AEC warns against e-voting trial before next election

The acting Australian Electoral Commissioner, Tom Rogers, today warned parliament against moving to introduce e-voting prior to the next federal election, saying that the AEC does not currently have the capabilities to safely carry out a trial.

The Australian Electoral Commission (AEC) does not have the internal capabilities to safely carry out an e-voting trial prior to the next federal election, according to the acting Electoral Commissioner, Tom Rogers.

Rogers, who spoke today at a parliamentary committee hearing investigating electoral matters, said that he was not confident the AEC could safely introduce electronic voting.

"I'm concerned about our ability to introduce some form of electronic voting, safely," he said. "We could introduce something, but we may end up back in a WA sort of situation if we're not careful, in a short space of time.

"I would be worried about any form large scale adoption before the next election, even a trial. We would not have the internal ability now to do that. We would have already had to have started that process," he said. "I'm concerned, as the acting commissioner, about whether I can tell you faithfully that we can implement a safe solution."

The hearing today, chaired by Tony Smith, was part of an inquiry into the AEC following the loss of electoral ballots in the 2013 Western Australia senate election. The AEC has since embarked on a number of major internal reforms.

Rogers said that, given the attention the AEC is currently giving to its internal reform process, it would be hard pushed at present to embark on establishing an e-voting system.

Additionally, Rogers said that even if the AEC did go ahead with an electronic voting platform, it would have to engage providers from the private sector.

"We certainly would need to work with industry; that is not a capability we have internally, and we'd have to evaluate a range of different solutions," he said.

While Rogers conceded that the AEC had had some former success with limited electronic voting systems for Australian Defence Force (ADF) employees overseas, and blind or visually impaired people in Australia, the costs of such existing systems would be prohibitive on a larger scale.
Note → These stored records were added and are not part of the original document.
[B2GP-PLYP-D3(BJ)//ωB97X-D3(BJ)] reaction PbOF(g) + e⁻ → PbF(g) + O⁻(g) (remark: not checked against measurements): Eth (thermochemical, 0 K) = 1.26 eV
[B2GP-PLYP-D3(BJ)//ωB97X-D3(BJ)] gas-phase dissociative electron attachment e⁻ + PMe2(NEt2) → PMe2⁻ + NEt2 (remark: not checked against measurements): Eth (thermochemical, 0 K) = 2.38 eV
[CCSD(T)//ωB97X-D3(BJ)] gas-phase ion-pair formation e⁻ + AlH2(NEt2) → AlH(NEt2)⁺ + H⁻ + e⁻ (remark: not checked against measurements): Eth (thermochemical, 0 K) = 9.04 eV
[CCSD(T)//ωB97X-D3(BJ)] reaction IrO2Br2(g) + e⁻ → IrOBr2⁺(g) + O⁻(g) + e⁻ (remark: not checked against measurements; some of this molecule's thresholds have a large triples correction): Eth (thermochemical, 0 K) = 11.10 eV
[CCSD(T)//ωB97X-D3(BJ)] the gas-phase dissociative ionization e⁻ + SnF2Br → SnFBr + F⁺ + 2 e⁻ (remark: not checked against measurements): Eth (thermochemical, 0 K) = 20.14 eV
[PBE0-D3(BJ)//ωB97X-D3(BJ)] reaction MgBr(NH2)(g) + e⁻ → Mg(NH2)(g) + Br⁻(g) (remark: not checked against measurements): Eth (thermochemical, 0 K) = 0.87 eV
[B2GP-PLYP-D3(BJ)//ωB97X-D3(BJ)] gas-phase reaction e + WF4(NH2) → NH2⁺ + WF4 + 2e (remark: not checked against measurements): Eth (thermochemical, 0 K) = 14.74 eV
[r2SCAN-D4//ωB97X-D3(BJ)] gas-phase dissociative ionization e⁻ + PtMe2(cod) → PtMe2⁺ + cod + 2 e⁻, cod: 1,5-cyclooctadiene (remark: not checked against measurements): Eth (thermochemical, 0 K) = 10.98 eV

Calculated properties

Calculations on Zr_Ti⁰ in ordered Zr0.5Ti0.5N in R-3m (28-atom cell, from the pure elements) with PBEsol yield an E_form of 0.11 eV.
With r2SCAN+SOC, we obtain for W_Nb in NbHfCN in R3m (1 in 7) a density of states within about 0.4 eV of the Fermi energy of 0.309 states/eV per atom.
With PBE, we obtain for a (111) slab of diamond cubic elemental silicon in Fd-3m (12.6 Å film, hydrogen-capped) an E_vac − E_CBM of 3.78 eV.
With PBEsol, we obtain for Al3CuNi2 in P4mm a density of states within about 0.4 eV of the Fermi energy of 0.322 states/eV per atom.
With LDA, we obtain for Na4CuPdF8 in P-1 (remark: doubtful: it includes the strain energy of another functional's geometry) an enthalpy of formation of -2.28 eV/atom.
With PBE, we obtain for C_N (site 3 of 4) in InSc5N6 in Cmmm (1 in 12) a lattice parameter a of 4.563 angstrom, a b of 13.78 angstrom, a lattice parameter c of 4.544 angstrom, a ⟨d⟩ from the doped site to its 6 NNs of 2.288 angstrom and a ΔV/V (per-atom volumes) of 0.890 %.
Calculations on Si_Sb in Al3As2Sb in Cm (1 in 5) with LDA yield a theoretical largest spacing between adjacent energy levels near the Fermi level of 0.787 eV and a theoretical occupied-unoccupied gap of 0.000 eV.
With PBE, we obtain for a (100) slab of Mo2Ti2CN in Imm2 (8.4 Å film) a work function Φ of 3.73 eV.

Formula  Symmetry  System  experiment  Theory  Remark  Calculated band gap [eV]
ScInSe2  P63/mmc  +2% biaxial strain in the (0001) plane  -  LDA  doubtful: the gap is so narrow that the bands may be crossed or inverted  0.11
cubic CaHfF6  Fm-3m, #225  -  -  LDA  -  7.37
monoclinic CsMgAuSeS  C2/m, #12  -  -  HSE06  -  3.13
tetragonal TiTa2Ru  I4/mmm, #139  -  -  AM05  -  0.00
tetragonal K2HgSnTe4  I-42m, #121  at the lattice parameters of Rb2HgSnTe4  -  PBEsol  -  0.44
trigonal ordered Zn0.5Cd0.5Se  P3m1, #156  superlattice with a 3 + 3 repeat  Zn0.5Cd0.5Se (alloy, F-43m): band gap 2.1 eV (experimental value quoted from Adachi's 2009 compilation)  PBEsol  -  0.61
t-ZrO2  -  -2% biaxial strain parallel to (100)  unstrained ZrO2 (tetragonal, P42/nmc): band gap 5.8 eV  evGW0@PBEsol  -  5.80
triclinic InAl2Ga3N6  P1, #1  -  -  HSE06  -  3.39
tetragonal Ir2InGe  P4/mmm, #123  -  -  r2SCAN  -  0.00
orthorhombic Pb3Ge5  Pmm2, #25  -  -  HSE12s  -  0.00
tetragonal Sc3RhZn2  P4/mmm, #123  -  -  PBEsol  -  0.00
Bi2O2Te  I4/mmm  +1.6% biaxial strain in the (110) plane, other dimensions held  -  HSE06  -  0.19
rhombohedral Ga2Te3  R-3m, #166  at the lattice parameters of In2Te3  unstrained Ga2Te3 (defect zincblende, F-43m): band gap 1.35 eV  HSE06  -  0.00
MgCuZn2  Cmmm  -  -  HSE06  -  0.00
Fe6ZnSi  P4/mmm  on the lattice of Fe6SnSi  -  r2SCAN  doubtful: it relaxed to a cell whose proportions differ from the given one's by over 8%  0.00
cubic Cd6HfO8  Fm-3m, #225  at the lattice parameters of Ca6HfO8  -  r2SCAN  -  0.62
Computed values

## Mo2 Rh1 V3 (101) (#123), 5.7 Å thick layer
GGA-PBEsol results
surface energy: 3.15 J/m²

## As1 Pt2 Sn1 Sr1 (010) (#11), 8.9 Å thick layer
HSE06 results
remark: doubtful: it includes the strain energy of another functional's geometry
surface energy: 0.73 J/m²

## Fe5 Ni1 Pt4 (110) (#47), 4.3 Å thick layer
GGA-PBEsol results
surface energy: 2.12 J/m²

## Al1 Pt1 Y1 (010) (#62), 8.7 Å thick layer
MACE-MPA-0 (machine-learned potential) results
surface energy: 1.31 J/m²

## Pb1 S1 Se1 Sn1 (010) (#11), 6.3 Å thick layer
HSE06 results
surface energy: 0.34 J/m²

## Mo2 Ru3 W1 (11-20) (#187), 4.1 Å thick layer
HSE06 results
remark: doubtful: it includes the strain energy of another functional's geometry
surface energy: 2.85 J/m²

## Ag3 Al5 (010) (#8), 7.3 Å thick layer
BEEF-vdW results
remark: doubtful: it includes the strain energy of another functional's geometry
surface energy: 0.96 J/m²

## Te4 Ti5 (110) (#87), 7.1 Å thick layer
r²SCAN results
surface energy: 0.39 J/m²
Computed values

[PBEsol] Sn2ZrHfS8 [C2/m, No. 12]: frequency of the lowest Γ-point optical mode (negative values denote imaginary frequencies) = 15.04 1/cm, average κL at 300 K = 1.380 W/m·K, orientation-averaged phonon thermal conductivity at 300 K for isotopically pure material = 1.385 W/m·K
Formula; Space group; experiment; Theory; Result
ZrSnGe; Cmcm, #63; -; r²SCAN; "mass per unit volume 7.20 g/cm³; ΔE vs. competing phases 108 meV/atom; cohesive energy Ec 4.75 eV atom⁻¹; electronic DOS g(EF) 0.42 per eV per atom"
Mg₇VO₈; R-3m, #166; -; r²SCAN+U; "mass per unit volume 3.86 g/cm³; ΔE vs. competing phases 0 meV/atom"
Zn₂InCrS₅; P3m1, #156; -; r²SCAN+rVV10; "mass per unit volume 4.28 g/cm³; ΔE vs. competing phases 51 meV/atom; cohesive energy Ec 3.71 eV atom⁻¹"
Ti₂MoAs₅; Cm, #8; -; r²SCAN+rVV10; "mass per unit volume 6.73 g/cm³; ΔE vs. competing phases 98 meV/atom; cohesive energy Ec 4.47 eV atom⁻¹; electronic DOS g(EF) 0.07 per eV per atom"
Ti₆CuGa; I4/mmm, #139; -; r²SCAN; "mass per unit volume 5.44 g/cm³; ΔE vs. competing phases 17 meV/atom; cohesive energy Ec 4.55 eV atom⁻¹; electronic DOS g(EF) 0.68 per eV per atom"
CrTiF₈; P-1, #2; -; r²SCAN+U+rVV10; "mass per unit volume 3.37 g/cm³; ΔE vs. competing phases 7 meV/atom"
Na2VMnH6; Fm-3m; -; r²SCAN; "mass per unit volume 2.54 g/cm³; ΔE vs. competing phases 22 meV/atom; cohesive energy Ec 2.62 eV atom⁻¹"
MnSi₂B₁₂; Pnma, #62; -; r²SCAN; "mass per unit volume 2.86 g/cm³; ΔE vs. competing phases 14 meV/atom; cohesive energy Ec 5.88 eV atom⁻¹"
CoNi₂Cu; P4/mmm, #123; -; r²SCAN; "mass per unit volume 9.11 g/cm³; ΔE vs. competing phases 74 meV/atom; cohesive energy Ec 4.42 eV atom⁻¹; electronic DOS g(EF) 0.64 per eV per atom"
CrSnSeO4; P1; -; r²SCAN+U+rVV10; "mass per unit volume 5.49 g/cm³; ΔE vs. competing phases 65 meV/atom"
β-manganese tetraborate; -; -; r²SCAN+U; "mass per unit volume 3.71 g/cm³; ΔE vs. competing phases 31 meV/atom"
ordered Hf₀.₅Ti₀.₅Mn₂; F-43m, #216; -; GGA-PBEsol; "mass per unit volume 9.55 g/cm³; ΔE vs. competing phases 20 meV/atom; electronic DOS g(EF) 1.02 per eV per atom"
LiSi2N3; Cc; -; r²SCAN; "mass per unit volume 3.06 g/cm³; ΔE vs. competing phases 59 meV/atom; cohesive energy Ec 5.48 eV atom⁻¹"
ZnAl₂SiO₆; P2/c, #13; -; r²SCAN; "mass per unit volume 4.31 g/cm³; ΔE vs. competing phases 63 meV/atom; cohesive energy Ec 5.91 eV atom⁻¹"
Fe₂TcO₅; C2/c, #15; -; r²SCAN+U; "mass per unit volume 5.60 g/cm³; ΔE vs. competing phases 19 meV/atom"
Pd₃Si; Pnma, #62; density 10.12 g/cm³ (cementite (D011), calculated from X-ray cell); r²SCAN; "mass per unit volume 9.94 g/cm³; ΔE vs. competing phases -52 meV/atom; cohesive energy Ec 4.85 eV atom⁻¹; electronic DOS g(EF) 0.20 per eV per atom"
Computed values

Compound  Symmetry  Case  Functional  Remark  Result  expt.
(010) orthorhombic Cs1 K1 O4 Pt2 surface  Amm2  12.7 Å thick film  optPBE-vdW  doubtful: it includes the strain energy of another functional's geometry  surface energy 0.25 J/m²  -
CaH12O6Cl2  P321  neutral Cl vacancy, 42-atom cell, from the pure elements  AM05  -  formation energy 4.43 eV  -
Zn6S5Se  P31m  neutral Zn vacancy (site 2 of 3), 36-atom cell  r2SCAN meta-GGA  doubtful: the moment doesn't fit the electron count, so bands are partly filled on this k-mesh  net spin moment of the cell 1.761 μB; largest spin moment on one atom 0.297 μB  -
Ba4SiGe  R-3m  (11-20) surface, 11.1 Å film  GAM  -  work function 2.53 eV  -
(100) orthorhombic As1 Ga3 In2 P4 surface  Imm2  6.0 Å thick film  DFT (PBEsol)  -  electron affinity 4.88 eV  -
tetragonal Rh1 Ru3 Y4  P4/mmm  Ag-for-Ru substitution (site 2 of 3), 1 in every 12 substituted  DFT (PBEsol)  -  substitution energy -0.67 eV  -
(110) tetragonal Au1 Ni1 Pd2 surface  P4/mmm  7.9 Å thick film  optB86b-vdW  -  work function 5.33 eV  -
tetragonal O4 Sr1 W1  I41/amd  -  DFT (PBEsol)  -  formation energy -2.66 eV per atom  O4 Sr1 W1 (I41/a): formation enthalpy = -1639 kJ/mol (298 K, Barin's thermochemical tables)
orthorhombic Si6 Ta5 Ti5  Amm2  neutral missing Ti atom (8-fold site), 32-atom cell, chemical potentials of the pure elements  PET-OMat-S (machine-learned potential)  -  formation energy 2.61 eV  -
LiNbO3-type ZnSnO3  R3c  Ag substituting for Sn, 1 in 8  DD-r²SCANH  -  net spin moment of the cell 1 μB; largest spin moment on one atom 0.507 μB  -
InSb2Te4  R-3m  sheet, 1 layer  HSE06+D3(BJ)  doubtful: it includes the strain energy of another functional's geometry  formation energy -0.06 eV per atom  -
trigonal As2 Hg1  P-3m1  -  DFT (PBEsol)  -  lattice constant a 3.699 Å; lattice constant c 5.663 Å; density 8.672 g/cm³; mean distance to the nearest neighbour 2.705 Å; shortest distance between two atoms 2.546 Å  -
Al2 Ca1 Se4  -  thin film exposing the (100) face, around 7 Å in thickness, indices relative to the ordered structure's axes  DFT-LDA  -  electron affinity 3.48 eV  -
(100) tetragonal Ga1 Se1 Zr1 surface  P4/nmm  9.1 Å thick film  r2SCAN meta-GGA  -  work function 4.21 eV  -
HgAsP  P3m1  Te substituting for P, 1 in 9  r²SCAN+D3(BJ)  -  calculated gap between filled and empty levels 0.000 eV  -
monoclinic Mo5 Ti3  C2/m  -  EAM (force field)  without LO-TO splitting  highest zone-center phonon 327 cm⁻¹  -
monoclinic Pd1 S4 Sn1  P2/m  Ag-for-Pd substitution, x_Ag = 25%  HSE06+D3(BJ)  -  calculated widest gap near the Fermi level 0.227 eV; calculated gap between filled and empty levels 0.000 eV  -
hexagonal Ca3 Ga3 Ge2 Mn1  P-62m  -  MACE-MPA-0 (machine-learned potential)  -  shear modulus (Hill average) 28.28 GPa; Young's modulus (Hill average) 70.62 GPa; elastic constant C11 70.55 GPa; elastic constant C12 30.12 GPa; elastic constant C13 32.03 GPa; elastic constant C33 96.92 GPa  -
At4 Ba4 Pb1  -  thin film exposing the (001) face, thickness ≈ 11 Å, indices referred to the ordered cell, Br substituted for the outermost At  WC  -  electron affinity 2.41 eV  -
RuNiCu2  R3m  (11-20) surface, 5.1 Å film  DFT (PBEsol)  -  work function 4.51 eV  -
tetragonal Ca2 N2 Rh1  I4/mmm  -  optB88-vdW  -  formation energy -0.83 eV per atom  -
orthorhombic Ge1 S4 Se4 Sn3  P222  -  r²SCAN50  doubtful: it includes the strain energy of another functional's geometry  energy of mixing from SnSSe and GeSSe in the Pccm structure 9.343 meV/atom  -
hexagonal As1 C2 Sn1 Ta4  P-6m2  neutral Sn-on-As antisite defect, 32-atom cell, chemical potentials of the pure elements  SevenNet-l3i5 (machine-learned potential)  -  formation energy 1.64 eV  -
tetragonal Au1 Br4 Cl2 Cu1 Rb2  I4/mmm  S-for-Br substitution, 1 in every 12 substituted  DSH  -  net spin moment of the cell 1 μB; largest spin moment on one atom 0.802 μB  -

"We have had some experience with various e-voting trials — in 2007, for blind and low vision voters and for ADF personnel overseas. It was generally well received, but the per-vote cost was significant," he said.

However, Rogers also said that, if pressed by parliament to introduce electronic voting, the AEC would "make it happen".

"I think that anything's possible and if parliament asks us to conduct a trial or introduce some form of electronic voting, we're absolutely there, we'll pull out all stops and make it happen," he said.